Coating of SnO2-NiO nanoparticles with ultrathin graphite nanosheets as a high-performance anode material for lithium-ion batteries

Large capacity, high rate, and long-term cycling stabilities have always been pursued by lithium-ion batteries (LIBs). In this work, the straightforward hydrothermal and high-speed ball milling programs were employed to create the SnO2-NiO-C anode material. NiO nanoparticles with unique hexagonal crystal structure are an ideal choice for ion cycling and embedding, which can stabilize the structure and prevent SnO2 from becoming coarser. The graphite encapsulated in the outer layer can effectively prevent volume expansion during the cycling as well.

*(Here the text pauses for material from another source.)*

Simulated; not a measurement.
{"formula": "SnS2", "space_group": "Fd-3m", "property": "surface energy and band edges", "of": {"face": "(2 1 0)", "termination": "0.5 S (out of SnS2), with SnS1.5 (out of SnS2) at 1.13 Å and SnS2 at 2.29 Å beneath it as cut"}, "method": {"name": "r²SCAN on a slab, with HSE06 for the band edges that are marked so", "program": "dft", "known_error": "In our tests on ten faces, ionisation energies were on average 0.4 eV off in HSE06 and 0.8 in r²SCAN, and up to 1.1 and 1.7 too low (MgO), and seven faces' affinities 0.3 and 0.4 eV off on average, and up to 0.9 and 1.2; the surface energy is untested."}, "notes": ["The band edges are the crystal's own, and leave out the face's states in the gap.", "The cut isn't flat, but goes round some atoms.", "The cut breaks 8.2 Sn–S (2.58 Å) bonds per nm², for the two new faces together.", "The slab is bare and stoichiometric. A learned potential (PET-OMat) chose its cut and starting positions, from which r²SCAN relaxed it, with its middle held. A reconstruction may have been missed.", "The values leave out spin–orbit coupling.", "The remaining notes are on the crystal's structure and ground state.", "The gap in r²SCAN is typically 20 to 30% too narrow, by our tests."], "caution": "Some of these results are doubtful; see the notes after them.", "structure": {"origin_choice": 2, "cell": {"a": 10.44}, "sites": [["Sn", "16c", 0, 0, 0], ["S", "32e", 0.2469, 0.2469, 0.2469]], "relaxed_in": "r²SCAN", "starting_structure": "a calculated one from the Materials Project", "slab": {"atoms": 96, "thickness_A": 18.7, "surface_cell": {"a": 10.44, "b": 12.79, "gamma": 114.1}}}, "values": {"surface_energy_J_per_m2": 0.38, "ionisation_energy_eV": 6.52, "electron_affinity_eV": 4.98, "ionisation_energy_hse06_eV": 6.87, "electron_affinity_hse06_eV": 4.8, "gap_at_face_eV": 1.04, "filled_surface_states_above_valence_top_eV": 0.5, "tensile_surface_stress_averaged_over_directions_N_per_m": -0.2, "outer_atoms_move_out_from_slab_middle_A": {"S": 0.08}}, "measured": ["Measured on SnS2 (P-3m1): electron affinity 4.24 eV.", "Measured on SnS2 (P-3m1): electron affinity 4.16 eV (single crystal, 300 K, slight surface contamination, possible band bending, XPS and IPES).", "Measured on SnS2 (P-3m1): ionisation energy 6.44 eV (single crystal, 300 K, slight surface contamination, possible band bending, XPS)."], "ground_state": {"method": "r²SCAN", "program": "dft", "energy_above_hull_meV_per_atom": 0, "magnetic_order": "none"}, "notes_on_the_results": {"notes": ["Relaxing forms new S–S bonds of 2.06 Å.", "It moves S atoms by up to 2.2 Å, so the values are of a face that has rearranged, and may no longer end as it was cut."]}, "run_times": {"this_property": ["The learned potential PET-OMat, first guess at the structure, which DFT may not use (12 atoms): 10 s on 4 vCPUs (AMD EPYC).", "The learned potential PET-OMat, screening and relaxations of candidate slabs, 3 runs (at most 128 atoms): from 49 s (1 face) to 4.6 min (8 faces) on 16 vCPUs, summing to 7.2 min.", "r²SCAN relaxation in a fixed cell, 2 runs (cell with vacuum): 91 s (60 atoms, 4 k-points, 7 steps) and 2.0 min (48 atoms, 6 k-points, 6 steps) on 4 vCPUs.", "r²SCAN single point, 5 runs: from 3 s (12 atoms, 45 k-points) to 5.2 min (48 atoms, 6 k-points, cell with vacuum) on 4 vCPUs, summing to 7.4 min.", "r²SCAN relaxation in a fixed cell, 4 runs (cell with vacuum): from 9 s (36 atoms, 9 k-points, 5 steps) to 2.5 min (96 atoms, 4 k-points, 8 steps) on 16 vCPUs, summing to 3.9 min.", "r²SCAN single point, 6 runs: from 36 s (60 atoms, 2 k-points, cell with vacuum) to 3.1 min (72 atoms, 40 k-points, cell with vacuum) on 16 vCPUs (Intel Xeon), summing to 8.4 min.", "r²SCAN single point, 4 runs (cell with vacuum): from 17 s (24 atoms, 4 k-points) to 42 s (48 atoms, 2 k-points) on 4 vCPUs (Intel Xeon), summing to 2.0 min.", "r²SCAN single point with band energies, 3 runs (cell with vacuum): from 33 s (36 atoms, 9 k-points, bands at 10 k-points) to 4.1 min (96 atoms, 4 k-points, bands at 10 k-points) on 16 vCPUs (Intel Xeon), summing to 7.8 min.", "r²SCAN single point with band energies (12 atoms, 3×3×3 k-mesh, bands at 1 k-point): 6 s on 4 vCPUs (Intel Xeon).", "HSE06 single point, 4 runs: from 7 s (12 atoms, 3×3×3 k-mesh) to 92 s (48 atoms, 2 k-points, cell with vacuum) on 16 vCPUs, summing to 3.3 min.", "HSE06 single point with band energies (12 atoms, 3×3×3 k-mesh, bands at 1 k-point): 12 s on 16 vCPUs (Intel Xeon 6975P-C).", "Together these used 9.1 vCPU-hours.", "These runs were for 4 cuts of its faces together."]}}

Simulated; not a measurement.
{"series": "Ordered monolayers: R–SH → RS* + ½ H₂; bare Mo(110); 4.09 molecules per nm²", "what_changes": "the tail", "about": "These values are gathered from the members' own records, and the series may have further members that aren't given here. A pair of members is compared in the methods that have both. The methods disagree on it if two put it in opposite orders, each by more than any stated margin, and it's otherwise too close to tell if one is within that margin. Signs are counted likewise. A percentage is null where the mean size is within the margin. Agreement between methods doesn't show that they're right.", "quantities": [{"quantity": "the energy of the equation, per molecule, in eV", "methods_and_checks": ["Plane-wave PAW DFT in VASP 6.6.1, at 0 K with no vibrations. rev-vdW-DF2 relaxed the structures, and r²SCAN+rVV10, optB88-vdW and BEEF-vdW are single points on those. These calculations missed our marks against measured monolayers, as their changes of work function are off by 65 to 83%, mostly too negative, and their energies are unchecked. A second, harder search of 55 random layers found a packing over 0.1 eV lower for 3 of them, by up to 0.3 eV (16%). It moved their changes of work function, which depend strongly on the packing, by about 0.14 eV (12%) on average, and by up to 1.6 eV."], "members": [{"member": "R = ethyl", "rev-vdW-DF2": -2.59, "r²SCAN+rVV10": -2.75, "optB88-vdW": -2.57, "BEEF-vdW": -2.25}, {"member": "R = butyl", "rev-vdW-DF2": -2.75, "r²SCAN+rVV10": -2.93, "optB88-vdW": -2.78, "BEEF-vdW": -2.39}, {"member": "R = phenyl", "rev-vdW-DF2": -2.75, "r²SCAN+rVV10": -2.94, "optB88-vdW": -2.8, "BEEF-vdW": -2.42}, {"member": "R = octyl", "rev-vdW-DF2": -3.08, "r²SCAN+rVV10": -3.27, "optB88-vdW": -3.26, "BEEF-vdW": -2.67}, {"member": "R = 11-hydroxyundecyl", "rev-vdW-DF2": -3.38, "r²SCAN+rVV10": -3.58, "optB88-vdW": -3.68, "BEEF-vdW": -2.93}, {"member": "R = undec-10-enyl", "rev-vdW-DF2": -3.33, "r²SCAN+rVV10": -3.53, "optB88-vdW": -3.59, "BEEF-vdW": -2.86}, {"member": "R = undecyl", "rev-vdW-DF2": -3.33, "r²SCAN+rVV10": -3.52, "optB88-vdW": -3.61, "BEEF-vdW": -2.87}, {"member": "R = 12,12,12-trifluorododecyl", "rev-vdW-DF2": -3.47, "r²SCAN+rVV10": -3.66, "optB88-vdW": -3.83, "BEEF-vdW": -3.01}, {"member": "R = biphenyl-4-yl", "rev-vdW-DF2": -3.1, "r²SCAN+rVV10": -3.33, "optB88-vdW": -3.29, "BEEF-vdW": -2.67}, {"member": "R = dodecyl", "rev-vdW-DF2": -3.43, "r²SCAN+rVV10": -3.62, "optB88-vdW": -3.74, "BEEF-vdW": -2.94}, {"member": "R = octadecyl", "rev-vdW-DF2": -3.95, "r²SCAN+rVV10": -4.13, "optB88-vdW": -4.47, "BEEF-vdW": -3.39}], "agreement": {"margin": 0.1, "all methods": {"on_each_member's_sign": {"agree": 11, "disagree": 0}, "on_each_pair's_order": {"agree": 45, "disagree": 0, "too_close_to_tell": 10}}, "r²SCAN+rVV10 against rev-vdW-DF2": {"on_each_member's_sign": {"agree": 11, "disagree": 0}, "on_each_pair's_order": {"agree": 45, "disagree": 0, "too_close_to_tell": 10}, "mean_difference": -0.191, "mean_absolute_difference_as_percent_of_the_mean_size": 6.0, "mean_absolute_difference_in_changes_between_members_as_percent_of_their_mean_size": 3.9}, "optB88-vdW against rev-vdW-DF2": {"on_each_member's_sign": {"agree": 11, "disagree": 0}, "on_each_pair's_order": {"agree": 45, "disagree": 0, "too_close_to_tell": 10}, "mean_difference": -0.224, "mean_absolute_difference_as_percent_of_the_mean_size": 7.1, "mean_absolute_difference_in_changes_between_members_as_percent_of_their_mean_size": 40.9}, "BEEF-vdW against rev-vdW-DF2": {"on_each_member's_sign": {"agree": 11, "disagree": 0}, "on_each_pair's_order": {"agree": 45, "disagree": 0, "too_close_to_tell": 10}, "mean_difference": 0.433, "mean_absolute_difference_as_percent_of_the_mean_size": 13.5, "mean_absolute_difference_in_changes_between_members_as_percent_of_their_mean_size": 17.6}}}, {"quantity": "the change of work function, in eV", "methods_and_checks": ["Plane-wave PAW DFT in VASP 6.6.1, at 0 K with no vibrations. rev-vdW-DF2 relaxed the structures, and r²SCAN+rVV10, optB88-vdW and BEEF-vdW are single points on those. These calculations missed our marks against measured monolayers, as their changes of work function are off by 65 to 83%, mostly too negative, and their energies are unchecked. A second, harder search of 55 random layers found a packing over 0.1 eV lower for 3 of them, by up to 0.3 eV (16%). It moved their changes of work function, which depend strongly on the packing, by about 0.14 eV (12%) on average, and by up to 1.6 eV."], "members": [{"member": "R = ethyl", "rev-vdW-DF2": -1.89, "r²SCAN+rVV10": -1.99, "optB88-vdW": -1.86, "BEEF-vdW": -1.7}, {"member": "R = butyl", "rev-vdW-DF2": -1.94, "r²SCAN+rVV10": -2.01, "optB88-vdW": -1.9, "BEEF-vdW": -1.78}, {"member": "R = phenyl", "rev-vdW-DF2": -1.73, "r²SCAN+rVV10": -1.8, "optB88-vdW": -1.69, "BEEF-vdW": -1.56}, {"member": "R = octyl", "rev-vdW-DF2": -1.96, "r²SCAN+rVV10": -2.03, "optB88-vdW": -1.92, "BEEF-vdW": -1.8}, {"member": "R = 11-hydroxyundecyl", "rev-vdW-DF2": -3.1, "r²SCAN+rVV10": -3.17, "optB88-vdW": -3.05, "BEEF-vdW": -2.92}, {"member": "R = undec-10-enyl", "rev-vdW-DF2": -1.68, "r²SCAN+rVV10": -1.74, "optB88-vdW": -1.65, "BEEF-vdW": -1.53}, {"member": "R = undecyl", "rev-vdW-DF2": -1.85, "r²SCAN+rVV10": -1.93, "optB88-vdW": -1.83, "BEEF-vdW": -1.7}, {"member": "R = 12,12,12-trifluorododecyl", "rev-vdW-DF2": -0.62, "r²SCAN+rVV10": -0.68, "optB88-vdW": -0.58, "BEEF-vdW": -0.46}, {"member": "R = biphenyl-4-yl", "rev-vdW-DF2": -1.56, "r²SCAN+rVV10": -1.63, "optB88-vdW": -1.52, "BEEF-vdW": -1.39}, {"member": "R = dodecyl", "rev-vdW-DF2": -1.94, "r²SCAN+rVV10": -2.0, "optB88-vdW": -1.9, "BEEF-vdW": -1.79}, {"member": "R = octadecyl", "rev-vdW-DF2": -1.96, "r²SCAN+rVV10": -2.03, "optB88-vdW": -1.93, "BEEF-vdW": -1.81}], "agreement": {"margin": 0.3, "all methods": {"on_each_member's_sign": {"agree": 11, "disagree": 0}, "on_each_pair's_order": {"agree": 24, "disagree": 0, "too_close_to_tell": 31}}, "r²SCAN+rVV10 against rev-vdW-DF2": {"on_each_member's_sign": {"agree": 11, "disagree": 0}, "on_each_pair's_order": {"agree": 24, "disagree": 0, "too_close_to_tell": 31}, "mean_difference": -0.0709, "mean_absolute_difference_as_percent_of_the_mean_size": 3.9, "mean_absolute_difference_in_changes_between_members_as_percent_of_their_mean_size": 2.0}, "optB88-vdW against rev-vdW-DF2": {"on_each_member's_sign": {"agree": 11, "disagree": 0}, "on_each_pair's_order": {"agree": 24, "disagree": 0, "too_close_to_tell": 31}, "mean_difference": 0.0364, "mean_absolute_difference_as_percent_of_the_mean_size": 2.0, "mean_absolute_difference_in_changes_between_members_as_percent_of_their_mean_size": 1.6}, "BEEF-vdW against rev-vdW-DF2": {"on_each_member's_sign": {"agree": 11, "disagree": 0}, "on_each_pair's_order": {"agree": 24, "disagree": 0, "too_close_to_tell": 31}, "mean_difference": 0.163, "mean_absolute_difference_as_percent_of_the_mean_size": 8.8, "mean_absolute_difference_in_changes_between_members_as_percent_of_their_mean_size": 2.7}}}]}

From the research results, SnO2-NiO-C exhibits a significant reversible capacity of 1224.3 mAh g−1 after 300 cycles at 0.2 A g−1, and after the fourth cycle, the coulombic efficiency remains above 97%. And it also possesses a long-term cycling stability of 820.1 mAh g−1 after 1000 cycles at 1.0 A g−1. Also, a significant rate property can reach 507.1 mAh g−1 even at 5.0 A g−1. Therefore, the SnO2-NiO-C anode material for LIBs is promising because of its excellent electrochemical performance.